■ **Task to complete**:
Among the entries below, find each line with "GaSb" and show it.

■ **Collected data**:

The band gap is 0 eV for copper manganese antimonide (MnCuSb), 1.4 eV for La₂MnNiO₆, 0.7 eV for NaSn0.5Mn0.5S2, 2.38 eV for Zn0.51Mn0.49Ga2Se4, 3.76 eV for Ca0.95Mn0.05MoO4, 9.0 eV for manganous fluoride (MnF₂), 0 eV for Mn₃Ga, 2.6 eV for Mn0.55Zn0.45GeN2, 2.6 eV for MnZn(GeN₂)₂ and 1.0 eV for MnSb₂S₄.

Ce3Br(SiS4)2 ($E_g$ = 2.82 eV) is a semiconductor.

Ce has a band gap of 0 eV. It is a metal.

CeSbSe2O exhibits a band gap of about 0.6 eV.

CeMg2 is a metallic conductor, and has no band gap.

Take the band gap of CeYbS3 to be 1.3 eV.

Another example is CeFe4P12, with a band gap of about 0.13 eV.

CeRh3B2 is a metal, with no band gap.

What is the band gap of CePdIn? It has none, as it is a metal.

CeNi2Sn2 has no band gap: it is a metal.

For CeRu2Ge2, the band gap is zero.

By experiment, one obtains for SnCl2(H2O)2 a melting point of 38 °C. By experiment, one obtains for GeAs2 a melting point of 732 °C. Measurements on CaMgSi2O6 (incongruent, approximate, at 1 bar) yield a melting point of 1390 °C. Measurements on Pt0.892Rh0.108 yield a melting point of 1820 °C. Measurements on Pr2Fe14B (incongruent, peritectic formation temperature) yield a melting point of 1145 °C. By experiment, one obtains for MgCl2(H2O)6 a melting point of 120 °C. Measurements on CsF yield a melting point of 690 °C. Measurements on Mn (δ, bcc) yield a melting point of 1246 °C. By experiment, one obtains for P (white (α)) a melting point of 44.1 °C. By experiment, one obtains for MnBr2(H2O)4 (melt decomposes) a melting point of 64.3 °C. Measurements on InBr3 yield a melting point of 420 °C. Measurements on KClO3 (P21/m, monoclinic) yield a melting point of 368 °C. Measurements on Mo2C yield a melting point of 2527 °C. By experiment, one obtains for Ho2Sn2Se7 (incongruent) a melting point of 900 °C. Measurements on Cs2NbCl4 yield a melting point of 725 °C. Measurements on In2Se3 (β) yield a melting point of 890 °C. Measurements on Mg2Al4Si5O18 (cordierite, incongruent, to mullite and melt) yield a melting point of 1465 °C. Measurements on W2B (I4/mcm, CuAl2 type, approximate) yield a melting point of 2770 °C. Measurements on TiMn3 (incongruent, peritectic to liquid + TiMn2) yield a melting point of 1250 °C. Measurements on Cu (rounded value) yield a melting point of 1100 °C. By experiment, one obtains for LaS2 a melting point of 1660 °C. Measurements on BiF3 yield a melting point of 727 °C. Measurements on Cs2Li8(SO4)5 yield a melting point of 637 °C. Measurements on Sm2S3 (I-43d, γ, Th3P4-defect structure) yield a melting point of 1780 °C.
Reported measurements

## CuCl2 (for Cu)
Measured results
effective paramagnetic moment: 2.08 μB

## CrF3 (distorted ReO3 type, for Cr)
Measured results
effective paramagnetic moment: 3.9 μB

- RbCl (300 K): elastic constant C12 (experimental) 6.2 GPa
- InAs (F-43m, zincblende, n-type, at 15 MHz, 298 K): elastic constant C12 (experimental) 45.26 GPa
- InSb (F-43m, zincblende): elastic constant C12 (experimental) 35.6 GPa
- CdS: elastic constant C12 (experimental) 53.2 GPa
- CsBr (295 K): elastic constant C12 (experimental) 9.03 GPa
- GaSb (cubic, 298 K): elastic constant C12 (experimental) 40.4 GPa
- LiTaO3 (constant electric field, 298 K): elastic constant C12 (experimental) 47 GPa
- Au: elastic constant C12 (experimental) 163.8 GPa
- GaAs (298 K): elastic constant C12 (experimental) 53.7 GPa
- RbBr: elastic constant C12 (experimental) 4.74 GPa
- TlCl (cubic, 298 K): elastic constant C12 (experimental) 15.5 GPa
- BaF2 (Fm-3m, frankdicksonite, 298 K): elastic constant C12 (experimental) 41 GPa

Laboratory data

As measured, CdTe (cubic, 298 K) is found to have a zone-centre LO phonon of 169 cm⁻¹.
As measured, In0.3Ga0.7As (film, InAs-like mode, carbon-doped p-type, relaxed layer on GaAs, 298 K) is found to have a zone-centre LO phonon of 232 cm⁻¹.
As measured, ZnS0.072Se0.928 (lower of two LO modes) is found to have a zone-centre LO phonon of 250 cm⁻¹.
As measured, RbF (Fm-3m, NaCl type) is found to have a zone-centre LO phonon of 286 cm⁻¹.
RbF (Fm-3m, rock salt) was studied experimentally, and its zone-centre LO phonon equals 289 cm⁻¹.
AgBr (at 5 K or lower, 5 K) was studied experimentally, and its zone-centre LO phonon equals 140 cm⁻¹.
GaN (P63mc, film, wurtzite, A1, film on Si(111) under slight tensile stress) was studied experimentally, and its zone-centre LO phonon equals 734 cm⁻¹.
CuBr (F-43m, zincblende) was studied experimentally, and its zone-centre LO phonon equals 151 cm⁻¹.
SiC (F-43m, 3C, bulk value) was studied experimentally, and its zone-centre LO phonon equals 972 cm⁻¹.
As measured, PbS (298 K) is found to have a zone-centre LO phonon of 212 cm⁻¹.
AlP (cubic) was studied experimentally, and its zone-centre LO phonon equals 501 cm⁻¹.
ZnS (P63mc, wurtzite, E1) was studied experimentally, and its zone-centre LO phonon equals 352 cm⁻¹.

| Material | E_g (eV) |
|---|---|
| In₃As₂P | 0.7 |
| In0.93Ga0.07As | 0.48 |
What is the forbidden gap of ThB? It has none, as it is a metal. The conduction band of ThSeO lies 1.65 eV above its valence band.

Values from experiment

SrH2 (Pnma, 298 K) by measurement -> formation enthalpy -180.3 kJ/mol
ZrFe2 (Fd-3m, 298.15 K) by measurement -> formation enthalpy -75 kJ/mol
NaBrO3 (P213, at 298 K, from a table of selected values) by measurement -> formation enthalpy -334 kJ/mol
Mo2S3 (P21/m, 298 K) by measurement -> formation enthalpy -407 kJ/mol
Ce3Al11 (Immm, powder, 300 K) by measurement -> formation enthalpy -574 kJ/mol
FeHO2 (Cmcm, powder, 298.15 K) by measurement -> formation enthalpy -549.6 kJ/mol
Cr7C3 (Pnma, 298 K) by measurement -> formation enthalpy -149.2 kJ/mol
ScZn (Pm-3m, 298 K) by measurement -> formation enthalpy -83 kJ/mol
Pd0.85In0.15 (Fm-3m, 320 K) by measurement -> formation enthalpy -32.56 kJ/mol
Ti5Si3 (P63/mcm) by measurement -> formation enthalpy -592 kJ/mol
CoO (Fm-3m, 298 K) by measurement -> formation enthalpy -237.7 kJ/mol
KI (Fm-3m, 298 K) by measurement -> formation enthalpy -327.7 kJ/mol
AlAs (F-43m, 298 K) by measurement -> formation enthalpy -120 kJ/mol
As2Se3 (P21/c, powder, 298.15 K) by measurement -> formation enthalpy -86.11 kJ/mol
Al21Pt8 (I41/a) by measurement -> formation enthalpy -2088 kJ/mol
Na2SeO4 (Fddd, powder) by measurement -> formation enthalpy -1066 kJ/mol
RbF (Fm-3m, 298 K) by measurement -> formation enthalpy -549.2 kJ/mol
MgO (Fm-3m, powder) by measurement -> formation enthalpy -600 kJ/mol
SmRh2 (Fd-3m) by measurement -> formation enthalpy -196.5 kJ/mol
Cu3AsSe4 (I-42m, powder, 298 K) by measurement -> formation enthalpy -146.3 kJ/mol
TiAl3 (I4/mmm, 298 K) by measurement -> formation enthalpy -147.7 kJ/mol
AlF3 (R-3c, 298 K) by measurement -> formation enthalpy -1510 kJ/mol
BaF2 (Fm-3m, 298 K) by measurement -> formation enthalpy -1209 kJ/mol
GaAs (F-43m, 298 K) by measurement -> formation enthalpy -87.7 kJ/mol
Cd6Pr (Im-3, 298 K) by measurement -> formation enthalpy -173 kJ/mol
Yb3Si5 (P-62m, 298 K) by measurement -> formation enthalpy -330 kJ/mol
Gd3Pd4 (R-3, powder) by measurement -> formation enthalpy -619.5 kJ/mol
PbTiO3 (P4mm, 298 K) by measurement -> formation enthalpy -1194 kJ/mol
SrMoO4 (I41/a, 298 K) by measurement -> formation enthalpy -1549 kJ/mol
AgF2 (Pbca, at 298 K, from a thermochemical table) by measurement -> formation enthalpy -360.1 kJ/mol
LiH2BrO (Cmcm, powder, 298.15 K) by measurement -> formation enthalpy -662.4 kJ/mol
BaTiO3 (P4mm, 298 K) by measurement -> formation enthalpy -1660 kJ/mol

In the laboratory, Cr (Im-3m, bcc, adiabatic, 77 K) shows an elastic constant C44 of 103 GPa.
In the laboratory, GaSb (F-43m, ZnS type, adiabatic) shows an elastic constant C44 of 43.2 GPa.
According to lab measurements, HgSe (298 K) has an elastic constant C44 of 22 GPa.
In the laboratory, LiH (natural Li isotopes, adiabatic, 298 K) shows an elastic constant C44 of 46.04 GPa.
According to lab measurements, MgAl2O4 (cubic, 298 K) has an elastic constant C44 of 154.8 GPa.
According to lab measurements, CaF2 (473 K) has an elastic constant C44 of 32.05 GPa.
According to lab measurements, GdB6 (200 K) has an elastic constant C44 of 42 GPa.
In the laboratory, Pu0.967Ga0.033 (Fm-3m, δ (fcc), δ-Pu stabilised with 1 wt% Ga, 300 K) shows an elastic constant C44 of 33.59 GPa.
According to lab measurements, Ag3AsS3 (R3c, proustite) has an elastic constant C44 of 9.12 GPa.
In the laboratory, Cu0.55Zn0.45 (β) shows an elastic constant C44 of 74.4 GPa.
In the laboratory, Ni (298 K) shows an elastic constant C44 of 121.3 GPa.
According to lab measurements, Ga (orthorhombic, adiabatic, 273 K) has an elastic constant C44 of 34.2 GPa.
According to lab measurements, Au (Fm-3m, fcc, 298 K) has an elastic constant C44 of 42 GPa.
According to lab measurements, Fe (extrapolated to 0 K, 0 K) has an elastic constant C44 of 121.9 GPa.
According to lab measurements, Ni3Al (cubic) has an elastic constant C44 of 125.8 GPa.
According to lab measurements, Ag has an elastic constant C44 of 43.7 GPa.
According to lab measurements, NH4H2AsO4 (293 K) has an elastic constant C44 of 6.69 GPa.
In the laboratory, KF (Fm-3m, NaCl structure, adiabatic, 298 K) shows an elastic constant C44 of 12.5 GPa.
In the laboratory, C (Fd-3m, diamond, 298 K) shows an elastic constant C44 of 578 GPa.
According to lab measurements, NiAl (Pm-3m, B2, 298 K) has an elastic constant C44 of 112 GPa.
In the laboratory, TlCl0.7Br0.3 (cubic, 298 K) shows an elastic constant C44 of 7.23 GPa.
According to lab measurements, W (adiabatic, 298 K) has an elastic constant C44 of 161 GPa.
In the laboratory, ZrC (Fm-3m, rock salt) shows an elastic constant C44 of 151 GPa.
According to lab measurements, Pd (extrapolated to 0 K from 4.2-300 K data, 0 K) has an elastic constant C44 of 71.2 GPa.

■ **Worked solution**:
- GaSb (cubic, 298 K): elastic constant C12 (experimental) 40.4 GPa
In the laboratory, GaSb (F-43m, ZnS type, adiabatic) shows an elastic constant C44 of 43.2 GPa.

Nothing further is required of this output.